▶ **Document segment**:
################

The last time that the Hall appeared in Oxford is believed to have been at the Town Hall in the 1960s. Since then, the orchestra has been through a lean period, but things soon changed when Mark Elder was appointed music director in 2000. To judge by this concert, the Hall now plays with great confidence, and the sort of unity that is only achieved by musicians who work together full-time, and who are motivated by their conductor. The sound is anything but bland, too, with warm yet rugged string playing, sensitive wind sections, and blazing brass climaxes - all characteristics that can be heard on the classic recordings made by the Hall and its legendary former music director, Sir John Barbirolli.
The concert opened with the sound of a gentle breeze in the trees, the beginning of Vaughan Williams's Norfolk Rhapsody No. 1. This work demonstrated Elder's ability to draw transparent and open textures from his players, a characteristic that was all the more remarkable in the larger-scale works that followed - it's very easy for the sound of a big orchestra to degenerate into a blur in the Sheldonian, but that never happened here.
The Hall's confident sound was well matched by soloist Alina Pogostkina in Sibelius's Violin Concerto. Pogostkina obviously has a very clear vision of this concerto: particularly impressive was her switch to an appropriately meditative, and really beautiful, tone in the second movement. Elder's accompaniment was impeccable.
Finally, the orchestra let rip with Brahms's Second Symphony. Elder plainly doesn't regard this work as Brahms's lightweight symphony, and you really felt that you were being taken on a musical journey. Let's hope that Music at Oxford can bring the Hall back before another 40 years have elapsed.

################

▶ **What needs to be done**:
According to the concert review, who was the soloist in Sibelius's Violin Concerto?

################

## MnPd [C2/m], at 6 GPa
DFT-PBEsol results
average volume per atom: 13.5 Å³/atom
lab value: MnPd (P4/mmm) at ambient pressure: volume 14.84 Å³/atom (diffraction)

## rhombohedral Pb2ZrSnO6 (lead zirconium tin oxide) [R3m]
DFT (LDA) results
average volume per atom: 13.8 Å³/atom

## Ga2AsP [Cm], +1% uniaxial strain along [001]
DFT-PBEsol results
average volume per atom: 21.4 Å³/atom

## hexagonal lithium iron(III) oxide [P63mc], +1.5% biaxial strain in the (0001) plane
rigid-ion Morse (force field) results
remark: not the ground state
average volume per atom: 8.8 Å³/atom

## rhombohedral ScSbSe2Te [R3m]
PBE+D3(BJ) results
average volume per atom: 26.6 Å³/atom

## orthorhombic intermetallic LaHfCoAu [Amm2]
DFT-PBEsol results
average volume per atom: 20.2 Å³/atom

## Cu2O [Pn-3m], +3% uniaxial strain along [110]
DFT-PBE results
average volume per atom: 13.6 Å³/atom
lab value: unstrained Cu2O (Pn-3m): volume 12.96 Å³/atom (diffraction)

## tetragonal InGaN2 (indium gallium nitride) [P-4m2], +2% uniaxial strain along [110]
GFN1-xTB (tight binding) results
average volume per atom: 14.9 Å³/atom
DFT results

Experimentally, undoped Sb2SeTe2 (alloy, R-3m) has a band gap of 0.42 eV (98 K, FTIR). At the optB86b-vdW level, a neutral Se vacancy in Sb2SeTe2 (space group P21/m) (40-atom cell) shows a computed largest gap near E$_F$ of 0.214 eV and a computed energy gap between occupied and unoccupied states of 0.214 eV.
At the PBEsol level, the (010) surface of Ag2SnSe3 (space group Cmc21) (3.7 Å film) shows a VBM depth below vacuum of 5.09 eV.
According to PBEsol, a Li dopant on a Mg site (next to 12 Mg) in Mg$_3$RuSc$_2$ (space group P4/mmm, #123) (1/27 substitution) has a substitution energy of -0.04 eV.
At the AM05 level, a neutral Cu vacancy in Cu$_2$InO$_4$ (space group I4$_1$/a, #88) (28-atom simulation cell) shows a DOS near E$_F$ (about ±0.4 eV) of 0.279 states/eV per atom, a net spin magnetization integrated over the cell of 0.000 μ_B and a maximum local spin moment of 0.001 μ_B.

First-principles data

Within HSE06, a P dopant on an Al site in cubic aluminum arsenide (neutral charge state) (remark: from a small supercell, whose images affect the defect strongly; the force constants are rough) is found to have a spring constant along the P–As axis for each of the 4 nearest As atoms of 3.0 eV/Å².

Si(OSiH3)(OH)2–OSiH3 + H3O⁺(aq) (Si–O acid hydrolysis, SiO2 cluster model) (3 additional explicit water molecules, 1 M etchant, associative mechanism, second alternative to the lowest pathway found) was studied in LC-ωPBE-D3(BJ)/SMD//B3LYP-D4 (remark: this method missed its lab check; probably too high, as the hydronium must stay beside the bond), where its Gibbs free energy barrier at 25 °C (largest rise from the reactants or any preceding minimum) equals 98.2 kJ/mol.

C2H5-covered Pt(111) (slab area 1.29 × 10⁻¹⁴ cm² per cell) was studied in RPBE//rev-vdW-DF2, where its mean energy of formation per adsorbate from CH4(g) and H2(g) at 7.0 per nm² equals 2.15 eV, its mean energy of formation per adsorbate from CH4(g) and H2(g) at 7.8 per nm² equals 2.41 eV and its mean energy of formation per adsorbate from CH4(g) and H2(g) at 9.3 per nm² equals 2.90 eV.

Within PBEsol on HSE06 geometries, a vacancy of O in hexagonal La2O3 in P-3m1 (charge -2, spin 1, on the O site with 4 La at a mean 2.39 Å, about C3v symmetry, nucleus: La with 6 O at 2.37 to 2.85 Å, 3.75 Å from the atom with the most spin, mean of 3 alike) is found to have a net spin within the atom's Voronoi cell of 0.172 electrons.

################

▶ **Reply**:
Alina Pogostkina